If you already yelled YES KILL THE BASTARD, then The Echo Wife is the delightfully nasty, perfectly observed thriller for you. If you didn’t, read The Echo Wife anyway – because it is absolutely one of the best books published in 2021 – and give Sarah Gailey a chance to convince you. It’s a clever concept abundant in possibilities and Gailey gives it razored edges from the start.
Evelyn is an exceptional scientist, her work on human cloning second to none. She focuses on the commercial applications: her employer seeks to create a marketplace for the rich and endangered, selling them clones for those occasions that just aren’t safe or convenient for them to attend in person. Decoys. Body doubles. Cannon fodder. Temporary citizens.
The ethics are universally agreed: clones are short-lived solutions for specific situations. You can’t have two of you running around (imagine the look on my face when I saw the trailer for Dual, an equally dystopian but very different take on how this might play out). A clone is perfectly conditioned to play its part – right down to every badly-healed broken bone, every little scar, every wound, carefully inflicted in the lab – and disposed of once it has fulfilled its purpose.
Any sympathy I initially had for Evelyn – a woman who has sacrificed to get to the top of her field, only to be betrayed by a husband who wanted a more traditional wife – dissolved quickly. She is professionally and personally ruthless. She is deeply selfish. She never apologises (it’s a sign of weakness). She never backs down (always go for the kill, never look back). She commits endlessly cruelties on a daily basis, engaging in ethical gymnastics to justify it (clones aren’t human. She neutralizes specimens, she doesn’t kill people).
Unlikeable is an understatement, but Evelyn is also unexpectedly relatable. She suffers from social anxiety. She hates small talk. She has as little interest in children as she does in trying to patch things up with her treacherous husband. She is capable of reflexive kindness, even if she often justifies it to herself in other ways. She is a compelling point of view character whose morality only grows more questionable the more you get to know her – which is perfect, as it means it’s never clear what course of action she will decide is in her own best interest.
The result is a tightly-wound plot that cranks up more tension at every turn. The fraught interactions between Evelyn and Martine open up the traumas and sins of Evelyn’s past and cast an unforgiving spotlight on the man she married. It became so easy to hate Nathan, even as I acknowledged the tiniest kernel of pity for him (imagine being married to Evelyn. Woah). However, there’s no forgiving his choices, which are unspeakable. It’s much easier to first pity and then admire Martine, Evelyn’s clone.
Martine is an imperfect mirror and the perfect foil: even Evelyn can’t blame her for having been made – or how Nathan made her. And as it becomes clear exactly what conditioning he subjected her to, it’s hard not to rage against him. The perfect wife is eager to please. The perfect wife is never idle. The perfect wife is always there when you need her. If alarm bells are ringing about abusive and controlling relationships, they should be. But in this case, the perfect wife is also Evelyn’s clone.
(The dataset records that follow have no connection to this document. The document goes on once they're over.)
DFT results

Q: What does r2SCAN give for trigonal Nb₄V₂Mo₃ (space group P-3m1)?
A: The resistivity from phonons at 300 K (in the basal plane) is 16.01 μΩ cm, the resistivity from phonons at 300 K (along c) is 18.67 μΩ cm, the electron-phonon coupling constant λ is 0.575 and the electrons' mean free path at 300 K is 4.697 nm.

Computed values

rev-vdW-DF2 run on H* on Ru(0001) with 9.8 pre-adsorbed CH* per nm², 1.02 nm² of surface per periodic cell finished: shortest bond from adsorbate H to surface Ru = 1.84 Å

Computed values

Crystal & Space group & Case & Method & Remark & Result & expt. \\
\hline
BiI3 & P-31m & sheet, 1 layer & PBE+D3(BJ) & - & ionization potential 6.45 eV & BiI3 (R-3): ionisation energy 6 eV (film, ultraviolet photoelectron spectroscopy) \\
Nb3C2I & P-3m1 & neutral I-on-Nb antisite (6-fold site), 24-atom cell & DFT (LDA) & - & density of states within about 0.4 eV of the Fermi level 0.512 states/eV per atom & - \\
monoclinic MgBeO2 & Cm, no. 8 & - & DFT-PBE & - & density 2.870 g/cm³; mean distance to the nearest neighbour 1.747 Å; lattice constant a 10.85 Å; lattice constant b 3.011 Å; lattice constant c 5.285 Å; β of the conventional cell 118.9 ° & - \\
Zr6CN3 & R3 & S substituting for N (site 3 of 3), 1 in 9 & DFT-PBE & - & density of states within about 0.4 eV of the Fermi level 0.528 states/eV per atom & - \\
Cs2LiGaF6 & P-3m1 & neutral F vacancy, 30-atom cell & DFT-PBEsol & - & mean outward shift of the defect site's first shell of neighbours 0.048 Å; largest shift of a host atom 0.294 Å & - \\
tetragonal WSi2 & I4/mmm, no. 139 & neutral nitrogen interstitial defect (N_{i}), calculated in a cell of 27 atoms & DFT-PBE & - & density of states within about 0.4 eV of the Fermi level 0.155 states/eV per atom & - \\
fluorite-type Al2Cu(110) surface & Fm-3m, no. 225 & t_film = 8.2 Å & DFT-PBE & - & density of states within about 0.2 eV of the Fermi level 0.496 states/eV per atom & - \\
cubic TaNb(110) surface & Pm-3m, no. 221 & t_film = 11.6 Å & SevenNet-l3i5 (machine-learned potential) & - & surface energy 1.91 J/m² & - \\
Ga7AsP3Sb3 & R3 & - & HSEsol & doubtful: it includes the strain energy of another functional's geometry & energy of mixing from Ga7As4Sb3 and Ga7P4Sb3 in the R3 structure 0.332 meV/atom & - \\
hexagonal BN & P-6m2, no. 187 & two-dimensional structure, thickness of 4 layers & vdW-DF-cx & - & cleavage energy 0.44 J/m² & - \\
Cr & - & (111)-oriented film, around 11 Å in thickness & DFT (r2SCAN) & - & computed band gap 0.00 eV & - \\
ThRhSi3 & I4mm & (100) surface, 8.5 Å film & DFT (LDA) & - & work function 4.10 eV & - \\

She’s clever and inquisitive and quietly determined. Both her creation and her survival beyond a few days are entirely illegal. There can, after all, only be one. Would you trust her?
As the plot unspooled, I was fascinated to see where Gailey would take it next and – like the excellent champagne potatoes – found a wild glee in its progression as the women are given ever more reasons to turn on one another. At the same time, Gailey asks questions that push into the sharply personal: who would notice if you were replaced by a doppelganger? Who truly sees you, knows your most revealing quirks and flaws? Would they accept you as you are if they had a chance at a version of you with the cracks smoothed over, the sharp edges softened? Could you hurt someone who looked like you? What if – in spite of the mirror – they didn’t see you as human?
I loved this book. I already want to read it again. I want to see it on screen (good news: it has been optioned by exactly the right production company to do it justice). Expect unlikeable characters and compelling drama, unethical nightmares and the insidious realisation that we were all conditioned, one way or another.
I can’t wait to see what horrible idea Sarah Gailey is brewing up to unleash on us next.